Tuesday, July 09, 2013

Leinier Domínguez, a Worthy Heir to Jose Raúl Capablanca

Cuban Chess Grandmaster Leinier Domínguez
(click to enlarge)

By Adrián Mengana – Sports – The Havana Reporter
June 20, 2013

Havana. - With the victory of Leinier Domínguez at the 2013 Thessaloniki Grand Prix in Greece, Cuba’s chess players conquered the most important trophy of the 21stt century, adding a new distinction to their rich heritage.

Domínguez won six matches, five of them against players who had more than 2,700 ELO points; tied four; and lost only in the first round, against Gata Kamsky of the United States.

His wins and draws allowed Domínguez to add 30 ELO points, for a total of 2,757, a national and Latin American record, which is why he will hold 11th place in the next update of the world ranking.

Domínguez—winner of the 2008 world championship in fast chess in Almaty—beat Bulgarian Veselin Topalov (2,793 ELO), Italian Fabiano Caruana (2,774), Ukrainian Vassily Ivanchuk (2,755), Uzbek Rustam Kasimdzhanov (2, 699), and Russians Peter Svidler (2,769) and Alexander Morozevich (2,760).

Now the best player in Latin America, Domínguez is a worthy heir to his compatriot, José Raúl Capablanca, who was chess world champion from 1921 to 1927, and he is also the product of a chess competition project that has nothing to do with commercialization or professional sports. Argentine-Cuban revolutionary Commander Ernesto 'Che' Guevara, a huge fan of chess, was one of the proponents of that project, which was designed by a group of specialists in 1959 and supported by Cuba’s National Sports Institute, INDER.

A year after the creation of INDER in 1961, chess lovers received the pleasant news that an annual international tournament would be held: the Capablanca Memorial, named after Latin America’s doyen and one of the most prestigious players from this part of the world.

During those early years of the Cuban Revolution, solid steps were taken to make chess a mass sport, and in 1964, a book especially aimed at young people was published: Ajedrez Curso Moderno (Modern Chess Course).

Shortly after that, the “scientific game” got another boost when Havana organized the 17th World Chess Olympiad from Oct. 23 to Nov. 20, 1966, featuring more than 300 chess players representing 52 countries.

The competition turned Cuba into one giant, powerful chessboard.
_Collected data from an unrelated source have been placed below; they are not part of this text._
Crystal  Symmetry  Case  experiment  Method  Remark  Result
InGaNAs  P3m1  -  -  PET-OMat-S (machine-learned potential)  -  formation enthalpy 0.05 eV/atom
ordered GaSe0.5S0.5  R3m  -  -  PBE+D3(BJ)  -  formation enthalpy -0.63 eV/atom
AuCuSn2 intermetallic  P-3m1  +1.5% uniaxial strain along [0001]  -  optB88-vdW  -  DOS near EF (about ±0.2 eV) 0.346 states/eV per atom; Fermi-surface average of vF 11.03 10⁵ m/s; stress along the uniaxial loading direction (positive for tension) 1.359 GPa
ordered Cd0.5Zn0.5Se  Cm  -  -  DFT-LDA  -  electron band mass 0.06 m₀
Hf4CN2  I-4m2  -2.25% uniaxial strain along [110], other dimensions held  -  WC  -  DOS near EF (about ±0.2 eV) 0.547 states/eV per atom
SrMnF4 (strontium manganese fluoride)  I4/mcm  -  -  PBEsol+U  -  theoretical bandgap 3.30 eV
ordered W0.5Mo0.5SiC2  P3m1  -1% biaxial strain in the (0001) plane  -  DFT-LDA  -  DOS near EF (about ±0.2 eV) 0.405 states/eV per atom
tungsten(IV) sulfide  P6_3/mmc  on the lattice of WSe2  WS2 (P63/mmc): Young's modulus 302.4 GPa (monolayer)  rev-vdW-DF2  -  Voigt–Reuss–Hill shear modulus 25.11 GPa; E_VRH 57.23 GPa; elastic tensor component C11 170.0 GPa; elastic tensor component C12 37.02 GPa; elastic tensor component C13 -3.78 GPa
scandium orthoaluminate  C2/m  -  -  DFT (PBEsol)  -  average distance from the Al site to its 4 nearest neighbors 1.787 Å
NaIn intermetallic  Fd-3m  -  -  MACE-MPA-0 (machine-learned potential)  -  formation enthalpy -0.15 eV/atom
Ni2Sc2N3Cl3  P-6m2  -  -  DFT (r2SCAN)  doubtful  DOS near EF (about ±0.2 eV) 0.213 states/eV per atom; spin polarisation in the vicinity of the Fermi level -10.46 %
Cu5As (copper arsenide)  R32  -  -  DFT (PBEsol)  -  V/N 12.3 A^3/atom
GaC6  P6/mmm  -  -  DFT (PBE)  -  volumetric mass density 2.322 g/cm3; average nearest-neighbour interatomic distance 1.722 Å; cell parameter a 4.270 Å; lattice constant c 6.422 Å; average distance from the Ga site to its 18 nearest neighbors 3.765 Å
η2-AlCu  C2/m  +4.5% uniaxial strain along [001], other dimensions held  -  MACE-MPA-0 (machine-learned potential)  -  strain energy per atom 13.98 meV per atom; stress along the uniaxial loading direction (positive for tension) 6.604 GPa
ScBN2  P4/mmm  -  -  DFT (PBE)  -  V/N 9.3 A^3/atom
CaPd5 intermetallic  P6/mmm  -  -  DFT (PBEsol)  -  B0 138 GPa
Simulation summary

Formula, Space group, System, Functional, Density of states within about 0.4 eV of the Fermi level [states/eV per atom]
NbRh, P4/mmm, "W_{Nb}, W doping level: 25%", hybrid DFT (HSE06), 0.645
Ba8AuN2, P-1, -, DFT (PBEsol), 0.928
Sc4Ga5Al, P4/m, "neutral Al-on-Ga antisite (9-fold site), 30-atom cell", v2-sregTM, 0.472
Sr2Cu4AsSb3, P-4m2, -, HSEsol, 0.251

Simulation summary

compound	space group	system	method	remark	result
AlScLa2O6	P4/mmm	-	PET-OMat-S (machine-learned potential)	-	lowest Γ-point phonon frequency excluding acoustic modes (imaginary reported as negative) -107.9 cm^-1
SnCd3S2Se2	P3m1	-	PBE	-	density 4.766 g/cc; avg. NN distance r_NN 2.640 Å; a-axis lattice constant 4.272 Å; cell parameter along the c axis 14.95 Å; average nearest-neighbor distance at the 4-coordinate Sn site 2.930 Å
Si4Ge3C	P-43m	-	PBEsol	-	B_0 95 GPa
AlInScN3	Imm2	-	SevenNet-l3i5 (machine-learned potential)	-	average volume per atom 11.1 Å³/atom
1T-PtSe2	P-3m1	-3% biaxial strain in the (0001) plane, other dimensions held	PBE+D3(BJ)	-	avg. NN distance r_NN 2.496 Å; minimum first-shell distance around Pt 2.496 Å; maximum distance from Pt to its first-shell neighbors 2.496 Å
RuTiSr2O6	I4/m	(110) plane strained biaxially by -3%, remaining dimensions unchanged	PBEsol	-	near-Fermi-level density of states (DOS, window half-width ≈ 0.2 eV) 0.534 states/eV per atom
TaLaO2S2	R-3m	-	PBEsol	-	harmonic average of the effective mass of holes over crystal directions 0.774 m₀
Hf3TiSe8	-	sheet, -0.5% uniaxial strain in its plane, at right angles to a shortest lattice vector	GLLB-SC	-	harmonic average of the effective mass of holes over crystal directions 0.192 m₀
Zn2MgO3	Cm	+2% isotropic strain within the (010) plane	PBE	-	harmonic average of the effective mass of holes over crystal directions 0.682 m₀; elastic strain energy 5.330 meV atom⁻¹; average in-plane stress (tensile positive) 3.682 GPa
TiHfPb2O6	I4mm	-	PBEsol	without LO-TO splitting	highest phonon wavenumber at q = 0 (without LO–TO splitting) 812 cm^-1
NaLiB2O4	C2	-	MACE-MPA-0 (machine-learned potential)	-	arithmetic mean of the Voigt and Reuss shear moduli 83.81 GPa; E_Hill 211.9 GPa; highest zone-center phonon frequency of the computed cell 1031 cm^-1; ΔE relative to the I-4 ordered structure (100% unlike pairs) -0.310 meV atom⁻¹
Ni4GeSi3	Pm	+0.75% uniaxial strain along [001]	PBEsol	-	near-Fermi-level density of states (DOS, window half-width ≈ 0.2 eV) 0.274 states/eV per atom
Cu2PdCo3	P3m1	-	MACE-MPA-0 (machine-learned potential)	-	formation energy per atom 0.11 eV/atom
cubic Ag2O	Pn-3m	-	PBEsol+SOC	-	stiffness matrix element C11 89.43 GPa; stiffness matrix element C12 87.29 GPa; stiffness matrix element C44 -2.33 GPa
HfGe3O8	P2/m	-	PBE	-	harmonic average of the effective mass of holes over crystal directions 1.598 m₀
In2CTe	R3m	+2% isotropic strain within the (0001) plane	PBE+D4	-	lowest Γ-point phonon frequency excluding acoustic modes (imaginary reported as negative) 52.39 cm^-1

The halls where players were competing filled to bursting with spectators, and those who couldn’t get in followed the games through gigantic mural boards placed outside the Hotel Habana Libre, the Olympiad’s venue.

In 1968, Cuban Silvino García was unbeaten when he won the 3rd Pan-American Championship in Havana, and he took an important step toward his goal of becoming a Grand Master, which he reached in 1975, the first Cuban to do so.

He was followed by the late Guillermo García, in 1976; Amador Rodríguez (1977), Román Hernández (1978), Jesús Nogueiras (1979), Reinaldo Vera (1988)
and Walter Arencibia (1990), for a total of 23 male Grand Masters to date.

Among women players, the first Cuban to attain that title was Vivian Ramón in 1998, the first Latin American woman to do so. Subsequently, Maritza Arribas (1999), Suleinnis Piña (2002), Zirka Frómeta (2008), Yaniet Marrero (2008) and Oleiny Linares (2010) became Grand Masters.